- **Prompt A**: According to the text on Pointer Networks, what type of network serves as the encoder under "Key Equations"?
- **Prompt B**: Using the text on Pointer Networks, explain in one to three sentences why the output size varies in the convex hull application and why the number of triangles varies in Delaunay triangulation.

Pointer Networks

Pointer Networks solve a fundamental limitation of sequence-to-sequence models: they can only output from a fixed vocabulary. Pointer Networks instead output pointers to input positions, enabling tasks where output size depends on input.

The Problem

Standard seq2seq models produce outputs from a fixed dictionary:

P(y_i | y_1, ..., y_{i-1}, x) = \text{softmax}(W \cdot h_i)

But what if the output should reference input positions? For convex hull, the output is indices into the input—vocabulary size equals input size.

The Pointer Mechanism

Instead of projecting to a fixed vocabulary, use attention over inputs as the output:

u_j^i = v^T \tanh(W_1 e_j + W_2 d_i)

P(y_i | y_1, ..., y_{i-1}, x) = \text{softmax}(u^i)

The attention weights $\alpha_{ij}$ directly become the output probability over input positions.

Architecture

Encoder: Process input sequence $(x_1, ..., x_n)$ to get representations $(e_1, ..., e_n)$
Decoder: At each step, produce hidden state $d_i$
Pointer: Compute attention over encoder states, output highest-attention position

Interactive Demo

Watch a Pointer Network solve convex hull by pointing to input coordinates:

Pointer Networks

Pointer Output

→

Output is a sequence of pointers to input positions

Variable Output Size

Output length depends on input—impossible with fixed vocabulary

Attention as Output

Attention weights become the output distribution over inputs

Applications

Convex Hull

Given points, output the subset forming the convex hull. Output size varies with input geometry.

Delaunay Triangulation

Given points, output triangles. Number of triangles depends on point configuration.

Traveling Salesman Problem

Approximate TSP by learning to output city visitation order.

Sorting

Learn to sort sequences by outputting indices in sorted order.

Why Pointers Matter

Standard Seq2Seq	Pointer Network
Fixed vocabulary	Input-dependent vocabulary
Can’t reference input	Output references input
Fixed output size	Variable output size

Key Equations

Encoder (bidirectional LSTM):

e_j = [\overrightarrow{h}_j; \overleftarrow{h}_j]

Decoder with attention:

d_i = \text{LSTM}(d_{i-1}, [y_{i-1}; c_{i-1}])

Pointer distribution:

P(y_i = j) = \frac{\exp(u_j^i)}{\sum_k \exp(u_k^i)}

Influence

Pointer Networks introduced the idea of using attention as output, which influenced:

Copy mechanisms in text generation
Pointer-generator networks for summarization
Graph neural network outputs

Key Paper

Pointer Networks — Vinyals, Fortunato, Jaitly (2015)
https://arxiv.org/abs/1506.03134

- **The data**:
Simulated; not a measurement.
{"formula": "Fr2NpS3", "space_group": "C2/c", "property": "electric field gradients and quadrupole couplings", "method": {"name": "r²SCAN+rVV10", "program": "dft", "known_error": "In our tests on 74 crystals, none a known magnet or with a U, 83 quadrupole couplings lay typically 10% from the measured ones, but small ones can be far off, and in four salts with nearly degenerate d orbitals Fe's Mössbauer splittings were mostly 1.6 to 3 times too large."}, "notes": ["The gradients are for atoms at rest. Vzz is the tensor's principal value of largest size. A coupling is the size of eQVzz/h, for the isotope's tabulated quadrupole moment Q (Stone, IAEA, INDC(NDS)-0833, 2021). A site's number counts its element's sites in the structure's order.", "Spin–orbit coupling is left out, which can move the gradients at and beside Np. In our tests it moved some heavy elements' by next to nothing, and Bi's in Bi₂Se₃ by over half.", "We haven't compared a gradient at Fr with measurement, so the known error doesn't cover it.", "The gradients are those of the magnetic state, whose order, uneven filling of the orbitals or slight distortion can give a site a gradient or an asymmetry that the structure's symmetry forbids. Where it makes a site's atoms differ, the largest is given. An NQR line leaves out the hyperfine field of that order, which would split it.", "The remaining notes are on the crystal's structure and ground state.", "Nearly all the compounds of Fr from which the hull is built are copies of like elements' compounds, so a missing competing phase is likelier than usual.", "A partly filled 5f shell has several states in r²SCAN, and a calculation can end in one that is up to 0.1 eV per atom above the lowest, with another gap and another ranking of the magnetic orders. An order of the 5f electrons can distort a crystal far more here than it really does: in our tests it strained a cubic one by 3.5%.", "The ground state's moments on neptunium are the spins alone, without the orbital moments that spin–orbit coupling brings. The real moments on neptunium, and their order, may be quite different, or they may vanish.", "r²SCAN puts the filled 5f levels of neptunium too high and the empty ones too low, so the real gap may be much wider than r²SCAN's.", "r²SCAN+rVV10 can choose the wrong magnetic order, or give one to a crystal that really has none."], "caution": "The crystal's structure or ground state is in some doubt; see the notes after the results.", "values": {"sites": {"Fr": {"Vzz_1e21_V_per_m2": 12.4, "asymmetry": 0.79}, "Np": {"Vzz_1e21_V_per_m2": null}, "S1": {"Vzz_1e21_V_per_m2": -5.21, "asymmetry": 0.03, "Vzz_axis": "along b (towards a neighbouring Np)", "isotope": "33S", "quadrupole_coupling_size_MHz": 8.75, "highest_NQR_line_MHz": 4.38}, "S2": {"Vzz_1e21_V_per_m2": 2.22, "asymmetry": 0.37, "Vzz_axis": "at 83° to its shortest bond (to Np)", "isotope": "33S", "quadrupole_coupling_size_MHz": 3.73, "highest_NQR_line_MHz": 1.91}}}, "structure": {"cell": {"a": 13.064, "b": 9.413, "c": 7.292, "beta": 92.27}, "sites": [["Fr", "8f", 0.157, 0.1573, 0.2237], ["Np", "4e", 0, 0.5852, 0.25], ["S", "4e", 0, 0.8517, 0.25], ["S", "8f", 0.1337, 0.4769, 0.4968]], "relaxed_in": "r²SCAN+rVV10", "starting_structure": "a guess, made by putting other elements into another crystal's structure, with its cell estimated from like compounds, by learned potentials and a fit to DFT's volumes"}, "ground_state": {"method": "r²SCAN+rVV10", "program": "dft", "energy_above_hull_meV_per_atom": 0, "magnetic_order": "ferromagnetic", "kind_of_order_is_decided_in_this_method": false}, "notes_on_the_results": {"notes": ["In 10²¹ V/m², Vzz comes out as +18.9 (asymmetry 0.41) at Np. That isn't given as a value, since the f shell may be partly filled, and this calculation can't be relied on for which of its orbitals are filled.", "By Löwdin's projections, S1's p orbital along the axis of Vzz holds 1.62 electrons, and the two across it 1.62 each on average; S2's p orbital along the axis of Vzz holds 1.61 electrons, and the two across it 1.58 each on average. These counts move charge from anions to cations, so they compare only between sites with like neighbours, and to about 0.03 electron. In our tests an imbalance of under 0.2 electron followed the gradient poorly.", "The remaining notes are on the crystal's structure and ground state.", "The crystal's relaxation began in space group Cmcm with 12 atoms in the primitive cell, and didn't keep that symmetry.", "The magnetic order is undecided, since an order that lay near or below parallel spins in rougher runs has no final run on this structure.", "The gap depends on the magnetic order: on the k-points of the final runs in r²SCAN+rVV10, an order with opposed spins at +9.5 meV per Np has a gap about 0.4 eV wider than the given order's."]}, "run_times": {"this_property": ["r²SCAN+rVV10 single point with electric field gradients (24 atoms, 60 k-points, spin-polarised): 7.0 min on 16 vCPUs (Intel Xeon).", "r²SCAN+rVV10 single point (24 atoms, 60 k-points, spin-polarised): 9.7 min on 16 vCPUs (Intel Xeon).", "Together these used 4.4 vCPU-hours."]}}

- **Written solution A**: A bidirectional LSTM.

- **Written solution B**: For the convex hull, the output is the subset of the given points that forms the hull, and its size varies with the input geometry. For Delaunay triangulation, the number of triangles depends on the point configuration.